From visibility to control: how Italy is building the Digital Grid of the future
As electricity systems become increasingly decentralized and electrified, distribution system operators (DSOs) face a growing challenge: managing a grid that is more dynamic, less predictable, and more difficult to control.
In Italy, this challenge has been addressed through a multi-year regulatory and industrial effort that is turning observability and controllability into operational capabilities at scale.
These topics are explored in a recent Energy Transitions Podcast podcast by Enlit, featuring Flavia Serri, Grid Solutions Engineer, and Gianluca Sapienza, Head of Grid Engineering Services at Gridspertise Group, who discuss how these concepts translate into operational reality, drawing on Italy's ongoing national program.
Defining observability and controllability in today's regulatory context
Italy's observability and controllability project, launched in 2020 and still evolving, offers a practical example of how European regulatory objectives can be translated into operational capabilities. The program is grounded in the European Commission's system operation guidelines and involves the Italian Transmission System Operator (TSO), Terna, all the Italian DSOs, the national regulatory authority (ARERA), and the national standards committee.
The observability component provides DSOs and the TSO with measurements from distributed energy resources, with a sampling frequency of four seconds.
This near real-time visibility represents a step change compared to traditional grid monitoring, enabling faster regulation in contingencies, voltage optimization, maintenance planning, and grid topology decisions.
The scale of this transformation is significant. In a system with roughly 140 GW of installed capacity, the program has made at least 10 GW of distributed generation newly visible—capacity that was previously unobserved. To put this into perspective, Italy’s peak demand is around 50 GW, meaning that a share equivalent to roughly one-fifth of peak load can now be actively monitored and managed, turning what was once marginal into a system-relevant resource.
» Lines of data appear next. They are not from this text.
Simulation summary

[DFT (PBEsol)] Cs₅AgCl₄ (I4/mmm), on the lattice of Cs5AgBr4: wavenumber of the lowest-lying optical phonon at the Brillouin zone centre (negative if imaginary) = 17.55 cm⁻¹, ε∞ (isotropic average) = 2.887, n_avg (long-wavelength limit, mean over directions) = 1.699
[DFT (PBEsol)] GaBNSb (P3m1): wavenumber of the lowest-lying optical phonon at the Brillouin zone centre (negative if imaginary) = 65.58 cm⁻¹, 300 K lattice-scattering resistivity in the basal plane = 33.62 μΩ·cm, phonon resistivity ρph parallel to c at room temperature = 80.90 μΩ·cm, EPC constant λ = 0.321, electron mean free path (EMFP) at room temperature = 10.03 nm
[DFT (PBEsol)] MgCdSSe (Pmc2₁): wavenumber of the lowest-lying optical phonon at the Brillouin zone centre (negative if imaginary) = 40.34 cm⁻¹, ε∞ (isotropic average) = 5.449, n_avg (long-wavelength limit, mean over directions) = 2.334
[DFT (r2SCAN)] KY₂NbO₆ (C2/m), on the lattice of KLa2NbO6: wavenumber of the lowest-lying optical phonon at the Brillouin zone centre (negative if imaginary) = -47.41 cm⁻¹
[DFT (PBEsol)] Sn₂ClF₅ (I4mm): wavenumber of the lowest-lying optical phonon at the Brillouin zone centre (negative if imaginary) = -42.94 cm⁻¹, ε∞ (isotropic average) = 2.914, n_avg (long-wavelength limit, mean over directions) = 1.707, double refraction (ne − no) = 0.188
[SG4] Zr₂InZn (P4/mmm): wavenumber of the lowest-lying optical phonon at the Brillouin zone centre (negative if imaginary) = 100.5 cm⁻¹
[SevenNet-l3i5 (machine-learned potential)] Ba₃Hf₂ZrO₉ (Cmmm): wavenumber of the lowest-lying optical phonon at the Brillouin zone centre (negative if imaginary) = 74.01 cm⁻¹
[PET-OMat-S (machine-learned potential)] Ga₂AlAsSb₂ (P3m1): wavenumber of the lowest-lying optical phonon at the Brillouin zone centre (negative if imaginary) = 41.81 cm⁻¹
[DFT (r2SCAN)] GaAl₃N₄ (C2/m), -1% biaxial strain in the (001) plane: wavenumber of the lowest-lying optical phonon at the Brillouin zone centre (negative if imaginary) = 214.1 cm⁻¹, Tr(κL)/3 at room temperature = 29.82 W/mK, directionally averaged lattice thermal conductivity at room temperature without isotope scattering = 30.06 W/mK
[hybrid DFT (HSE06)] NaAg₄Br₅ (I4/mmm), +1.6% biaxial strain in the (001) plane: wavenumber of the lowest-lying optical phonon at the Brillouin zone centre (negative if imaginary) = 20.47 cm⁻¹
[DFT (PBEsol)] Cu3PtGa4 (P4/mmm): wavenumber of the lowest-lying optical phonon at the Brillouin zone centre (negative if imaginary) = 19.62 cm⁻¹
[r2SCAN+rVV10] Ge2TeSe6 (C2/m), on the lattice of Sn2TeSe6: wavenumber of the lowest-lying optical phonon at the Brillouin zone centre (negative if imaginary) = 46.07 cm⁻¹
[HSE03] BaMgAg₂ (R-3m): wavenumber of the lowest-lying optical phonon at the Brillouin zone centre (negative if imaginary) = 61.71 cm⁻¹
[DFT (PBEsol)] KAuTe (P63/mmc): wavenumber of the lowest-lying optical phonon at the Brillouin zone centre (negative if imaginary) = 29.17 cm⁻¹
[DFT (PBEsol)] InGa₃Sb₂As₂ (P3m1) (remark: metallic, and in good metals electrons carry most of the heat; the lattice part leaves out scattering by electrons, so may be too high): wavenumber of the lowest-lying optical phonon at the Brillouin zone centre (negative if imaginary) = 35.55 cm⁻¹, Tr(κL)/3 at room temperature = 14.73 W/mK, lattice thermal conductivity perpendicular to the c axis at room temperature = 15.40 W/mK, phonon thermal conductivity along the c-axis at room temperature = 13.38 W/mK, directionally averaged lattice thermal conductivity at room temperature without isotope scattering = 14.88 W/mK
[PET-OMAD-S (machine-learned potential)] In₂Ga₂PAs₃ (R3m): wavenumber of the lowest-lying optical phonon at the Brillouin zone centre (negative if imaginary) = 35.40 cm⁻¹
[SevenNet-l3i5 (machine-learned potential)] ZrTiMo₂N₄ (Pmmm): wavenumber of the lowest-lying optical phonon at the Brillouin zone centre (negative if imaginary) = -282.6 cm⁻¹
[DFT (r2SCAN)] ScV5 (Cmmm): wavenumber of the lowest-lying optical phonon at the Brillouin zone centre (negative if imaginary) = 95.68 cm⁻¹
[DFT (r2SCAN)] Sc₂HfCu (P4/mmm), -1% uniaxial strain along [001]: wavenumber of the lowest-lying optical phonon at the Brillouin zone centre (negative if imaginary) = 103.2 cm⁻¹
[MACE-MPA-0 (machine-learned potential)] Nb₂Pt₃ (Immm): wavenumber of the lowest-lying optical phonon at the Brillouin zone centre (negative if imaginary) = 69.20 cm⁻¹
[DFT (PBEsol)] RuCu₅ (R32): wavenumber of the lowest-lying optical phonon at the Brillouin zone centre (negative if imaginary) = 106.6 cm⁻¹, 300 K lattice-scattering resistivity in the basal plane = 19.46 μΩ·cm, phonon resistivity ρph parallel to c at room temperature = 27.10 μΩ·cm, EPC constant λ = 0.164, electron mean free path (EMFP) at room temperature = 6.948 nm
[PBEsol+D3(BJ)] AgI (P-3m1): wavenumber of the lowest-lying optical phonon at the Brillouin zone centre (negative if imaginary) = 51.30 cm⁻¹
[DFT (r2SCAN)] Cd2Pb3S3Se2 (Imm2): wavenumber of the lowest-lying optical phonon at the Brillouin zone centre (negative if imaginary) = -41.93 cm⁻¹
[SevenNet-l3i5 (machine-learned potential)] Cd₂SSe (I4₁/amd), at 2 GPa: wavenumber of the lowest-lying optical phonon at the Brillouin zone centre (negative if imaginary) = 38.94 cm⁻¹
[PET-OMat-S+D3(BJ) (machine-learned potential)] HfS₃ (P2₁/m): wavenumber of the lowest-lying optical phonon at the Brillouin zone centre (negative if imaginary) = 66.32 cm⁻¹
[DFT (PBEsol)] Y₂LuAlO₆ (R-3), +1% biaxial strain in the (10-10) plane: wavenumber of the lowest-lying optical phonon at the Brillouin zone centre (negative if imaginary) = 133.5 cm⁻¹, ε∞ (isotropic average) = 4.301, n_avg (long-wavelength limit, mean over directions) = 2.074
[PET-OMAD-S (machine-learned potential)] TaNbAsSb (Pmm2): wavenumber of the lowest-lying optical phonon at the Brillouin zone centre (negative if imaginary) = 52.13 cm⁻¹
[DFT (LDA)] In₂SrF₄ (I4/mmm): wavenumber of the lowest-lying optical phonon at the Brillouin zone centre (negative if imaginary) = 62.86 cm⁻¹, ε∞ (isotropic average) = 5.854, n_avg (long-wavelength limit, mean over directions) = 2.419
[SevenNet-l3i5 (machine-learned potential)] ZnInAlSeTe₃ (P1): wavenumber of the lowest-lying optical phonon at the Brillouin zone centre (negative if imaginary) = 57.96 cm⁻¹
[DFT (PBEsol)] SnGeSi₄ (P3m1): wavenumber of the lowest-lying optical phonon at the Brillouin zone centre (negative if imaginary) = 56.29 cm⁻¹
[DFT (r2SCAN)] BeZn₄S₄Te (R3m), -3.6% uniaxial strain along [11-20], other dimensions held: wavenumber of the lowest-lying optical phonon at the Brillouin zone centre (negative if imaginary) = 35.44 cm⁻¹
[PET-OMAD-S (machine-learned potential)] Sr2PtZn (R3m): wavenumber of the lowest-lying optical phonon at the Brillouin zone centre (negative if imaginary) = 80.40 cm⁻¹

The controllability component operates through the same infrastructure, relying on central plant controllers (Controllori Centrali di Impainto - CCI) installed at generation units, which act as the interface between DSO systems and distributed resources. Through these devices, DSOs can send standardized commands, including active and reactive power control and setpoint management.
The challenges of deploying at national scale
Moving from a pilot project to a nationwide program reveals challenges that technical design alone cannot anticipate.
Serri was direct: "Coordination, for me, is the most difficult thing, because it is about humans. And human behavior is a bit less predictable."
Cybersecurity represented another major step change. For the first time, DSO infrastructure had to communicate securely with customer-side devices, namely the central plant controllers (CCI) installed at generation units. This entailed new requirements for secure communication, including encryption, authentication, and certificate management, significantly increasing deployment complexity.
Regulatory requirements also evolved across milestones, demanding ongoing adaptation, while managing communication with a dispersed base of industrial clients across Italy added further coordination complexity.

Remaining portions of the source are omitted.